BEGIN Reading text
I did not really find anything on a major change of expm in scipy 1.13 but there are some bugfixes on it in the release notes. Maybe we should build a minimal example just for expm and open an issue at scipy with it.

domna commented 2 months ago

Indeed when I run this

import time

import numpy as np
from scipy.linalg import expm

mat = np.array(
    [
        [0.0 - 0.0j, 0.0 - 0.0j, 0.0 - 0.0j, 0.0 - 2.5774387j],
        [0.0 - 0.0j, 0.0 - 0.0j, 0.0 + 4.3402231j, 0.0 - 0.0j],
        [0.0 - 0.0j, 0.0 + 5.60367362j, 0.0 - 0.0j, 0.0 - 0.0j],
        [0.0 - 9.43618706j, 0.0 - 0.0j, 0.0 - 0.0j, 0.0 - 0.0j],
    ]
)

start_time = time.time()
for _ in range(10000):
    expm(mat)
print(f"{(time.time() - start_time) * 1000} ms")

I get ~360 ms for scipy < 1.13 and 1800 ms for scipy >=1.13.

domna commented 2 months ago

hmm... I had a look at the changes of expm between v1.13.1 and v1.12.0 and the only thing that changes was that there was an explicit formula for 2x2 matrices which has been removed. So there must be a change in some other function expm calls which slows it down.

MarJMue commented 2 months ago

Yeah, it's not directly obvious what they changed. We can try to report the regression.

On the other hand, I did try out PyTorch again. They have improved performance massively. For me, it is comparable to the eigenvalue solver. Maybe we should make it an alternative again?

-------------------------------------------------
Name (time in ms)                     OPS           
-------------------------------------------------
test_solver2x2                   523.0784 (1.0)     
test_solver4x4_linear            476.9422 (0.91)    
test_formula_solver2x2           279.7011 (0.53)    
test_solver4x4_torch_expm         63.3393 (0.12)    
test_solver4x4_eig                67.1695 (0.13)    
test_solver4x4_expm                4.3523 (0.01)    
test_formula_solver4x4_expm        5.7128 (0.01)    
-------------------------------------------------
domna commented 2 months ago

Yeah, it's not directly obvious what they changed.

On the other hand, I did try out PyTorch again. They have improved performance massively. For me, it is comparable to the eigenvalue solver. Maybe we should make it an alternative again?

Yes, sounds good to have an alternative. However, I also tried to use torch and ran the above example and got even worse performance (~2500 ms I think it was). Can you share your code and libs? Then I'll try to reproduce it.

I would also open an issue at scipy to start a discussion there at least. Maybe someone there might just know what's going wrong.

MarJMue commented 2 months ago

I have prepared a branch with Pytorch at #181

domna commented 2 months ago

https://github.com/scipy/scipy/issues/21078
END Reading text
▶ Task prompt:
Decide whether each of these statements agrees with the thread on expm in scipy, answering yes or no and quoting exactly the words that settle it.
1. The timed run took longer with scipy 1.13 or later than with earlier versions.
2. The explicit formula that was removed between v1.12.0 and v1.13.1 was for 4x4 matrices.
3. MarJMue has prepared a branch with Pytorch.
BEGIN Record extracts
Relaxed structures: BaPbZr2O6

In BaPbZr2O6, one O atom in 24 (site 2 of 4) was replaced by N, F or Cl. All runs used one cell of 40 atoms, in which the atoms and the lattice relaxed.

N substituting for O (site 2 of 4) in BaPbZr2O6 (Cm), 1 in 24, spin-polarized, relaxed in r2SCAN:
40
Lattice="-5.9481 -5.8991 -0.0123 5.9481 -5.8991 0.0123 -0.0167 5.8991 8.4036" pbc="T T T"
Ba -5.931 -5.899 -0.009
O 1.53 -7.373 1.877
O -4.345 -4.366 1.869
O 1.53 -4.425 1.877
O 1.603 -1.533 1.881
Zr -2.974 -5.899 1.983
Zr 0.02 -8.856 2.1
Zr 2.937 -5.899 2.115
Zr 0.02 -2.942 2.1
O 4.561 -4.462 2.187
O -1.387 -1.437 2.175
O -1.399 -7.32 2.336
O -1.399 -4.478 2.336
Pb -0.225 -5.899 4.163
Pb -3.165 -3.303 4.174
O -5.571 -3.023 4.166
O 0.378 -2.876 4.178
Pb 2.783 -2.596 4.186
O -2.905 0 4.173
Pb -0.471 0 4.184
N 2.743 0 4.183
O -1.409 -4.475 6.019
O 4.539 -1.424 6.031
O -1.391 -1.434 6.17
Zr -3.022 0 6.242
O -1.391 1.434 6.17
Zr 0.012 -2.944 6.255
Zr 0.012 2.944 6.255
Zr 2.969 0 6.37
O 1.523 -4.423 6.489
O -4.425 -1.476 6.476
O 1.595 -1.533 6.476
O 1.595 1.533 6.476
Ba -2.97 -2.951 8.373
O -0.195 -2.947 8.379
O -2.703 0 8.353
Ba 0.003 0 8.351
O 3.24 0 8.407
O -0.195 2.947 8.379
Ba -2.97 2.951 8.373

N substituting for O (site 2 of 4) in BaPbZr2O6 (Cm), 1 in 24, spin-polarized, relaxed in PBEsol:
40
Lattice="-5.906 -5.8674 -0.012 5.906 -5.8674 0.012 -0.0168 5.8674 8.3401" pbc="T T T"
Ba -5.885 -5.867 -0.003
O 1.513 -7.334 1.816
O 1.513 -4.401 1.816
O -4.326 -4.345 1.805
O 1.58 -1.523 1.817
Zr -2.959 -5.867 1.982
Zr 0.032 -8.807 2.085
Zr 2.918 -5.867 2.099
Zr 0.032 -2.928 2.085
O 4.531 -4.444 2.208
O -1.375 -1.424 2.196
O -1.405 -7.289 2.36
O -1.405 -4.446 2.36
Pb -0.197 -5.867 4.147
Pb -3.072 -3.284 4.139
O -5.505 -3.012 4.135
O 0.401 -2.856 4.147
Pb -0.417 0 4.144
O 2.949 -5.867 4.152
Pb 2.834 -2.583 4.151
N 2.629 0 4.151
O -1.412 -4.446 5.926
O 4.494 -1.421 5.938
O -1.383 -1.424 6.09
O -1.383 1.424 6.09
Zr 0.023 -2.927 6.207
Zr -2.996 0 6.193
Zr 0.023 2.927 6.207
Zr 2.938 0 6.31
O 1.503 -4.401 6.482
O -4.403 -1.466 6.47
O 1.57 -1.523 6.482
O 1.57 1.523 6.482
Ba -2.949 -2.934 8.31
O -0.247 -2.934 8.316
O -2.641 0 8.293
Ba 0.005 0 8.283
O 3.266 0 8.34
Ba -2.949 2.934 8.31
O -0.247 2.934 8.316

N substituting for O (site 2 of 4) in BaPbZr2O6 (Cm), 1 in 24, spin-polarized, relaxed in r2SCAN+rVV10:
40
Lattice="-5.927 -5.8802 -0.0123 5.927 -5.8802 0.0123 -0.0165 5.8802 8.3731" pbc="T T T"
Ba -5.905 -5.88 -0.01
O -4.337 -4.355 1.844
O 1.518 -7.349 1.86
O 1.518 -4.411 1.86
O 1.59 -1.525 1.856
Zr -2.965 -5.88 1.982
Zr 0.025 -8.828 2.094
Zr 2.929 -5.88 2.109
Zr 0.025 -2.932 2.094
O 4.539 -4.447 2.198
O -1.388 -1.433 2.186
O -1.402 -7.3 2.351
O -1.402 -4.461 2.351
Pb -0.192 -5.88 4.15
Pb -3.116 -3.275 4.158
O -5.537 -3.016 4.151
O 0.39 -2.864 4.163
Pb 2.811 -2.605 4.17
O -2.924 0 4.157
Pb -0.444 0 4.167
N 2.692 0 4.168
O -1.411 -4.458 5.972
O 4.516 -1.422 5.984
O -1.393 -1.431 6.13
O -1.393 1.431 6.13
Zr 0.016 -2.934 6.23
Zr -3.007 0 6.218
Zr 0.016 2.934 6.23
Zr 2.956 0 6.341
O 1.511 -4.41 6.475
O -4.416 -1.47 6.463
O 1.58 -1.525 6.473
O 1.58 1.525 6.473
Ba -2.957 -2.942 8.343
O -0.214 -2.939 8.349
O -2.679 0 8.323
Ba 0.008 0 8.32
Ba -2.957 2.942 8.343
O -0.214 2.939 8.349
O 3.244 0 8.377

F substituting for O (site 2 of 4) in BaPbZr2O6 (Cm), 1 in 24, relaxed in r2SCAN:
40
Lattice="-5.9604 -5.9243 -0.0166 5.9604 -5.9243 0.0166 -0.0108 5.9243 8.4205" pbc="T T T"
O -1.464 -7.409 1.877
O -1.464 -4.439 1.877
Zr -2.933 -5.924 1.972
O -1.355 -1.401 2.036
Zr -0.023 -8.85 2.078
O 1.61 -7.479 2.116
Zr 2.984 -5.924 2.127
O 4.606 -4.524 2.053
O 1.61 -4.37 2.116
Zr -0.023 -2.999 2.078
O -4.425 -4.464 2.21
O 1.535 -1.46 2.227
Pb -0.133 0 3.735
Pb -3.443 -2.893 4.14
F -2.824 -5.924 4.173
O -5.818 -2.975 4.171
Pb 2.517 -3.031 4.157
O 0.142 -2.949 4.188
O -2.758 0 4.176
Pb 0.029 -5.924 4.702
O 1.511 -4.48 6.133
O -4.449 -1.444 6.116
Zr -2.882 0 6.243
O -1.361 -4.53 6.302
Zr -0.015 -2.916 6.297
O 1.609 -1.541 6.288
O 4.599 -1.395 6.318
O 1.609 1.541 6.288
Zr -0.015 2.916 6.297
Zr 2.981 0 6.386
O -1.459 -1.491 6.508
O -1.459 1.491 6.508
Ba -2.996 -2.959 8.389
O 0.165 -3.035 8.397
Ba 2.964 -2.965 8.406
Ba -5.939 0 8.385
O -3.152 0 8.38
Ba 0.032 0 8.413
O 2.961 0 8.41
O 0.165 3.035 8.397

F substituting for O (site 2 of 4) in BaPbZr2O6 (Cm), 1 in 24, relaxed in PBEsol:
40
Lattice="-5.9324 -5.8895 -0.0179 5.9324 -5.8895 0.0179 -0.0087 5.8895 8.3657" pbc="T T T"
Ba 0.052 -5.89 0.001
O -1.461 -7.364 1.822
O -1.461 -4.415 1.822
Zr -2.921 -5.89 1.953
O 4.574 -4.492 2.003
O -1.358 -1.398 1.985
Zr -0.024 -8.798 2.063
O 1.594 -7.431 2.115
Zr 2.976 -5.89 2.115
O 1.594 -4.348 2.115
Zr -0.024 -2.981 2.063
O -4.41 -4.44 2.223
O 1.522 -1.45 2.241
Pb -0.104 0 3.713
F -2.759 -5.89 4.139
Pb 2.507 -3.02 4.142
O -5.833 -2.949 4.143
Pb -3.426 -2.87 4.124
O 0.1 -2.94 4.161
O -2.722 0 4.153
Pb 0.052 -5.89 4.654
O 1.512 -4.449 6.078
O -4.42 -1.44 6.06
O 1.606 -1.536 6.216
Zr -2.863 0 6.214
O 1.606 1.536 6.216
O -1.356 -4.5 6.293
Zr -0.015 -2.901 6.261
O 4.577 -1.39 6.311
Zr 2.974 0 6.338
Zr -0.015 2.901 6.261
O -1.449 -1.48 6.509
O -1.449 1.48 6.509
O 0.212 -3.027 8.343
Ba -5.92 0 8.326
O -3.188 0 8.323
O 0.212 3.027 8.343
Ba 2.949 -2.939 8.355
O 2.913 0 8.353
Ba 2.949 2.939 8.355

F substituting for O (site 2 of 4) in BaPbZr2O6 (Cm), 1 in 24, relaxed in r2SCAN+rVV10:
40
Lattice="-5.9403 -5.9067 -0.0166 5.9403 -5.9067 0.0166 -0.0107 5.9067 8.3913" pbc="T T T"
O -1.462 -7.387 1.868
O -1.462 -4.427 1.868
Zr -2.926 -5.907 1.968
O 4.585 -4.509 2.043
O -1.355 -1.398 2.026
Zr -0.022 -8.824 2.074
O 1.6 -7.456 2.105
Zr 2.974 -5.907 2.122
O 1.6 -4.358 2.105
Zr -0.022 -2.989 2.074
O -4.416 -4.452 2.207
O 1.525 -1.455 2.223
Pb -0.115 0 3.739
Pb -3.41 -2.882 4.136
F -2.813 -5.907 4.157
O -5.803 -2.959 4.157
Pb 2.531 -3.024 4.153
O 0.138 -2.948 4.173
O -2.749 0 4.164
Pb 0.035 -5.907 4.655
O 1.506 -4.465 6.113
O -4.435 -1.441 6.096
Zr -2.876 0 6.226
O -1.361 -4.514 6.278
Zr -0.016 -2.911 6.274
O 1.603 -1.538 6.256
O 4.58 -1.392 6.294
O 1.603 1.538 6.256
Zr -0.016 2.911 6.274
Zr 2.972 0 6.358
O -1.456 -1.487 6.493
O -1.456 1.487 6.493
Ba -2.985 -2.952 8.362
O 0.168 -3.028 8.368
Ba 2.955 -2.954 8.379
Ba -5.921 0 8.355
O -3.151 0 8.351
Ba 0.037 0 8.386
O 2.946 0 8.379
O 0.168 3.028 8.368

Cl substituting for O (site 2 of 4) in BaPbZr2O6 (Cm), 1 in 24, relaxed in r2SCAN:
40
Lattice="-5.9461 -5.9158 -0.0506 5.9461 -5.9158 0.0506 0.0382 5.9158 8.6794" pbc="T T T"
Ba -5.924 -5.916 -0.024
O 3.002 -5.916 0.15
O -1.455 -7.403 1.826
Zr -2.945 -5.916 1.788
O -1.455 -4.429 1.826
O -4.433 -4.459 2.012
Zr -0.012 -8.845 2.118
Zr -0.012 -2.987 2.118
O 1.513 -1.457 2.062
O -1.351 -1.396 2.149
O 1.619 -7.484 2.239
Zr 2.968 -5.916 2.243
O 4.595 -4.519 2.199
O 1.619 -4.347 2.239
Pb -0.149 0 3.8
Pb -3.428 -2.761 4.222
Cl -2.922 -5.916 4.284
Pb 2.518 -3.155 4.273
O -5.743 -3.04 4.266
O 0.203 -2.876 4.317
O -2.732 0 4.282
Pb 0.032 -5.916 4.974
O -4.37 -1.46 6.224
O 1.576 -4.456 6.275
Zr -2.806 0 6.374
Zr 0.059 -2.89 6.52
Zr 0.059 2.89 6.52
O -1.272 -4.532 6.594
O -1.397 -1.485 6.646
O 4.674 -1.384 6.644
O -1.397 1.485 6.646
O 1.656 -1.533 6.713
O 1.656 1.533 6.713
Zr 3.03 0 6.825
O -3.072 0 8.471
Ba -2.928 -2.947 8.635
Ba 0.068 0 8.643
Ba -2.928 2.947 8.635
O 0.156 -3.014 8.658
O 0.156 3.014 8.658

Cl substituting for O (site 2 of 4) in BaPbZr2O6 (Cm), 1 in 24, relaxed in PBEsol:
40
Lattice="-5.9168 -5.8805 -0.057 5.9168 -5.8805 0.057 0.048 5.8805 8.6222" pbc="T T T"
Ba 0.009 0 0.021
O 2.965 -5.88 0.154
O -1.459 -7.359 1.775
Zr -2.935 -5.88 1.76
O -1.459 -4.402 1.775
O -4.423 -4.44 2.039
Zr -0.019 -8.784 2.105
Zr -0.019 -2.977 2.105
O -1.353 -1.395 2.108
O 1.494 -1.44 2.096
O 1.602 -7.437 2.229
Zr 2.96 -5.88 2.239
O 4.564 -4.485 2.165
O 1.602 -4.324 2.229
Pb -0.07 0 3.734
Cl -2.839 -5.88 4.246
Pb 2.514 -3.123 4.242
O -5.745 -3.011 4.235
Pb -3.403 -2.758 4.185
O 0.172 -2.87 4.292
O -2.711 0 4.255
Pb 0.071 -5.88 4.928
O 1.583 -4.422 6.235
O -4.333 -1.458 6.178
Zr -2.775 0 6.328
Zr 0.069 -2.877 6.477
Zr 0.069 2.877 6.477
O -1.262 -4.497 6.578
O 1.658 -1.523 6.648
O 4.654 -1.383 6.635
O 1.658 1.523 6.648
O -1.382 -1.473 6.656
O -1.382 1.473 6.656
Zr 3.031 0 6.781
O -3.112 0 8.409
O 0.207 -3.008 8.604
Ba -2.913 -2.935 8.566
Ba 3.004 -2.946 8.623
Ba 0.087 0 8.575
O 0.207 3.008 8.604

Cl substituting for O (site 2 of 4) in BaPbZr2O6 (Cm), 1 in 24, relaxed in r2SCAN+rVV10:
40
Lattice="-5.9268 -5.8989 -0.0545 5.9268 -5.8989 0.0545 0.0442 5.8989 8.6474" pbc="T T T"
Ba -5.905 -5.899 -0.038
O 2.989 -5.899 0.151
O -1.458 -7.382 1.816
Zr -2.938 -5.899 1.778
O -1.458 -4.416 1.816
O -4.429 -4.452 2.022
Zr -0.014 -8.816 2.116
Zr -0.014 -2.982 2.116
O -1.352 -1.394 2.142
O 1.498 -1.447 2.077
O 1.611 -7.464 2.228
Zr 2.96 -5.899 2.24
O 4.575 -4.504 2.197
O 1.611 -4.334 2.228
Pb -0.11 0 3.777
O -5.727 -3.02 4.247
Pb -3.394 -2.757 4.205
Cl -2.889 -5.899 4.263
Pb 2.533 -3.142 4.259
O 0.2 -2.879 4.301
O -2.734 0 4.266
Pb 0.054 -5.899 4.932
O -4.355 -1.455 6.204
O 1.572 -4.444 6.258
Zr -2.79 0 6.346
Zr 0.064 -2.885 6.491
Zr 0.064 2.885 6.491
O -1.269 -4.515 6.57
O -1.392 -1.482 6.634
O 4.658 -1.384 6.624
O -1.392 1.482 6.634
O 1.654 -1.528 6.676
O 1.654 1.528 6.676
Zr 3.03 0 6.797
O -3.074 0 8.438
O 0.169 -3.009 8.627
Ba -2.912 -2.941 8.597
Ba 0.079 0 8.611
Ba -2.912 2.941 8.597
O 0.169 3.009 8.627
END Record extracts
▶ Output for this exercise:
1. Yes: "I get ~360 ms for scipy < 1.13 and 1800 ms for scipy >=1.13."
2. No: "there was an explicit formula for 2x2 matrices which has been removed"
3. Yes: "I have prepared a branch with Pytorch at #181"